[TASK BRIEF]: Your job is to set down the stretch of entries that opens with the line containing "an optimally tuned" and closes with the line containing "tetragonal Ru$_4$Zn$_2$SnGe (P4/mmm, #123)". Keep both end lines, copy each exactly, and add nothing.

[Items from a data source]
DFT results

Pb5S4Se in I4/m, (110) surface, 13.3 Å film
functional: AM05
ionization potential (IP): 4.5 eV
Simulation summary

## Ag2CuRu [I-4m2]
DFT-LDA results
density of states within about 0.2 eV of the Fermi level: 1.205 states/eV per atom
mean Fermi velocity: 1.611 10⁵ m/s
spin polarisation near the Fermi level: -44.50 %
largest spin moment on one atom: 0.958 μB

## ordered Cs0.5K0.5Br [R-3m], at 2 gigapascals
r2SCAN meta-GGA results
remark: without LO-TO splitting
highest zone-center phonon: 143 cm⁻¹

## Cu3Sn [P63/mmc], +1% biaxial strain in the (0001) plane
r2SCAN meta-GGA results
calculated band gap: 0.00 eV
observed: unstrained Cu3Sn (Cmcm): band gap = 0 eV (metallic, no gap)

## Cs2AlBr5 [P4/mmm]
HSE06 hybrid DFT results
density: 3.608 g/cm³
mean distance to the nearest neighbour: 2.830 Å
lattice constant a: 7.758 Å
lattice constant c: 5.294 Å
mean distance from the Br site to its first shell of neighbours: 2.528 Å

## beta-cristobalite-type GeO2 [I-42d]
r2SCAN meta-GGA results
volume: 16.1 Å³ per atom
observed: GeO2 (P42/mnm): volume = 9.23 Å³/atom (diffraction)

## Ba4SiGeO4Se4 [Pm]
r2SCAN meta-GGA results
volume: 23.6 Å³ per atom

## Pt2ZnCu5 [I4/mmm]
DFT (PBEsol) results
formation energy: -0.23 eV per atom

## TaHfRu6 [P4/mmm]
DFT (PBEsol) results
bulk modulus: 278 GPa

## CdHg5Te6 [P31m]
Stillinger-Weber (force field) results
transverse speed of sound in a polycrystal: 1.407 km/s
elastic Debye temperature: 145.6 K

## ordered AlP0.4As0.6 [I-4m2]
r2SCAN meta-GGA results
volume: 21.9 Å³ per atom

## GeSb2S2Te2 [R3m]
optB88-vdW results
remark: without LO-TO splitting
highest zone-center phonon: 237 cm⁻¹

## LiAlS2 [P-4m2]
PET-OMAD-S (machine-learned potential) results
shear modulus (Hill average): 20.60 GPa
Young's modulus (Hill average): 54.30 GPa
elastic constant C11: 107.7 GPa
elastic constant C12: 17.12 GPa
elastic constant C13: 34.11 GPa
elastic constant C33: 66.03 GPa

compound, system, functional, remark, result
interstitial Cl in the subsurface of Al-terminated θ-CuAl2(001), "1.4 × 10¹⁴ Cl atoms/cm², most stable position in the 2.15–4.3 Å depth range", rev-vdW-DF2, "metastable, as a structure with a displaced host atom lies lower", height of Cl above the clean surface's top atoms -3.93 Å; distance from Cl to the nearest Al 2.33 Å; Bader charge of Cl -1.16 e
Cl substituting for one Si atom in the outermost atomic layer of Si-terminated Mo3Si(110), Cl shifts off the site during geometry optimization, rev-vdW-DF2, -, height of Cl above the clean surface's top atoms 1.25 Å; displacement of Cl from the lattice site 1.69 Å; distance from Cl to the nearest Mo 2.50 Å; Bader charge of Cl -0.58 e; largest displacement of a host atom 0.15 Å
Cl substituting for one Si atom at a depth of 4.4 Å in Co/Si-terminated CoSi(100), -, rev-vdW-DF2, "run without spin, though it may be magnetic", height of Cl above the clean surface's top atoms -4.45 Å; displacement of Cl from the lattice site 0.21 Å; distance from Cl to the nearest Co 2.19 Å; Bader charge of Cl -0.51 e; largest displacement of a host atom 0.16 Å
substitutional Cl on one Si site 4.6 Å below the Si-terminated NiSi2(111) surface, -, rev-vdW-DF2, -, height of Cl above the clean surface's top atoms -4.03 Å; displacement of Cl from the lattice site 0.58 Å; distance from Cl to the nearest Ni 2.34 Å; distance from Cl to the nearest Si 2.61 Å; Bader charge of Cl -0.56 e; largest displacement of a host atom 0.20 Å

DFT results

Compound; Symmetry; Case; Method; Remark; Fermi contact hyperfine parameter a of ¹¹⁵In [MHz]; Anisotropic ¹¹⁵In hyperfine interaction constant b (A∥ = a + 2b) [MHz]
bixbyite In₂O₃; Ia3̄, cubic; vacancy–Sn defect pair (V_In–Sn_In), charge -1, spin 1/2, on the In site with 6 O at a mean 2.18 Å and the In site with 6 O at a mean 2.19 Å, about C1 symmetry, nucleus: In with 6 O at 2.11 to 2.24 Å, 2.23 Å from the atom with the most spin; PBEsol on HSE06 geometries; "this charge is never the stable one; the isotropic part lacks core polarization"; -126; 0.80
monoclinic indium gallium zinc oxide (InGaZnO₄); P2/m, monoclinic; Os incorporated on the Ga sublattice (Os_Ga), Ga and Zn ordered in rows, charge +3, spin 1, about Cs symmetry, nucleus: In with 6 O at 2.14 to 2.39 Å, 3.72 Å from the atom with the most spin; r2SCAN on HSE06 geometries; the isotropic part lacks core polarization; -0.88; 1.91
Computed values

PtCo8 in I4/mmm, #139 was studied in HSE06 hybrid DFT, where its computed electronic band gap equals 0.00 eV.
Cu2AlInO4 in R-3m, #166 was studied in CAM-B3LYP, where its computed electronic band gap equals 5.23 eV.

---

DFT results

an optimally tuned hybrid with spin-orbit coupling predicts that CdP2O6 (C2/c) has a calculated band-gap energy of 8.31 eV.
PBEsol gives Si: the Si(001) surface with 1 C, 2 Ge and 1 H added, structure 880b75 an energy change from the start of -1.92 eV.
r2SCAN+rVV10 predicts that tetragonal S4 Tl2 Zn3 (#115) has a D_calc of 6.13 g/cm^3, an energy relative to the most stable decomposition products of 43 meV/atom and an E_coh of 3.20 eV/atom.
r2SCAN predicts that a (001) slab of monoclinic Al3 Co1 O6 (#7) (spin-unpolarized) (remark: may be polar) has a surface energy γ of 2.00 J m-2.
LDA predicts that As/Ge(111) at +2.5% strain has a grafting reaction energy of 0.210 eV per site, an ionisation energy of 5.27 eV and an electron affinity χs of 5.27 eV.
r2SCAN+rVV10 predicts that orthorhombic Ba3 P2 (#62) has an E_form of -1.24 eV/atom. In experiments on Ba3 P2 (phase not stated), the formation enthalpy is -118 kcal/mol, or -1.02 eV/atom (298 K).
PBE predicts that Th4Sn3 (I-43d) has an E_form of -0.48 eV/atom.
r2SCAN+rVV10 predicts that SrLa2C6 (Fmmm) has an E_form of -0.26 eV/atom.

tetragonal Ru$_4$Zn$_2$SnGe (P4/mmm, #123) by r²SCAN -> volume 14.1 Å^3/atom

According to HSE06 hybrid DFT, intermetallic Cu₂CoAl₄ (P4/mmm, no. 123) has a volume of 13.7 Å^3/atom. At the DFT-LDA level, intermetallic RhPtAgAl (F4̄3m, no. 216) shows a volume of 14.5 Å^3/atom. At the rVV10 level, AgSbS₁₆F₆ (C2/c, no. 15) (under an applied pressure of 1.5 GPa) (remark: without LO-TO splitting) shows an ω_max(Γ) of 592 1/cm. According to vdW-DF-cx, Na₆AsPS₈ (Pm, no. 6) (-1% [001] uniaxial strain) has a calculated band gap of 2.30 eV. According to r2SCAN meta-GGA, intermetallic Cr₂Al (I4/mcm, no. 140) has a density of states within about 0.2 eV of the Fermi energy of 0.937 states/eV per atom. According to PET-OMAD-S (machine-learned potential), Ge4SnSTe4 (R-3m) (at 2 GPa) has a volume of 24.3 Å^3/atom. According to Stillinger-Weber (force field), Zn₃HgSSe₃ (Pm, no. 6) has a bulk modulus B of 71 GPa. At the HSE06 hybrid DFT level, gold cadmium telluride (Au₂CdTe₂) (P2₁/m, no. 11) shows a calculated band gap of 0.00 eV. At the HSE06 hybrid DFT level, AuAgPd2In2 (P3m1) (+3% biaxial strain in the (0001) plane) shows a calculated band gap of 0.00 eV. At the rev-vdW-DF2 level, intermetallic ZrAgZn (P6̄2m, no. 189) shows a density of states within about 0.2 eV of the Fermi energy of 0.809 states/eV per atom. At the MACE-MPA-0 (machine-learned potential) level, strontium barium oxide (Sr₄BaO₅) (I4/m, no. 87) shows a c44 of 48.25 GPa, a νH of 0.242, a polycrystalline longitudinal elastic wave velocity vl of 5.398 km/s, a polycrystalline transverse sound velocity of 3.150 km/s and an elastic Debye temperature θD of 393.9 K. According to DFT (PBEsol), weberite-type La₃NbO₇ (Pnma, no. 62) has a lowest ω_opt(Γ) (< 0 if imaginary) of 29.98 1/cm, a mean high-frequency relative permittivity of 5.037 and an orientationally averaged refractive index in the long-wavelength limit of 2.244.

[TASK RESULT]:
an optimally tuned hybrid with spin-orbit coupling predicts that CdP2O6 (C2/c) has a calculated band-gap energy of 8.31 eV.
PBEsol gives Si: the Si(001) surface with 1 C, 2 Ge and 1 H added, structure 880b75 an energy change from the start of -1.92 eV.
r2SCAN+rVV10 predicts that tetragonal S4 Tl2 Zn3 (#115) has a D_calc of 6.13 g/cm^3, an energy relative to the most stable decomposition products of 43 meV/atom and an E_coh of 3.20 eV/atom.
r2SCAN predicts that a (001) slab of monoclinic Al3 Co1 O6 (#7) (spin-unpolarized) (remark: may be polar) has a surface energy γ of 2.00 J m-2.
LDA predicts that As/Ge(111) at +2.5% strain has a grafting reaction energy of 0.210 eV per site, an ionisation energy of 5.27 eV and an electron affinity χs of 5.27 eV.
r2SCAN+rVV10 predicts that orthorhombic Ba3 P2 (#62) has an E_form of -1.24 eV/atom. In experiments on Ba3 P2 (phase not stated), the formation enthalpy is -118 kcal/mol, or -1.02 eV/atom (298 K).
PBE predicts that Th4Sn3 (I-43d) has an E_form of -0.48 eV/atom.
r2SCAN+rVV10 predicts that SrLa2C6 (Fmmm) has an E_form of -0.26 eV/atom.

tetragonal Ru$_4$Zn$_2$SnGe (P4/mmm, #123) by r²SCAN -> volume 14.1 Å^3/atom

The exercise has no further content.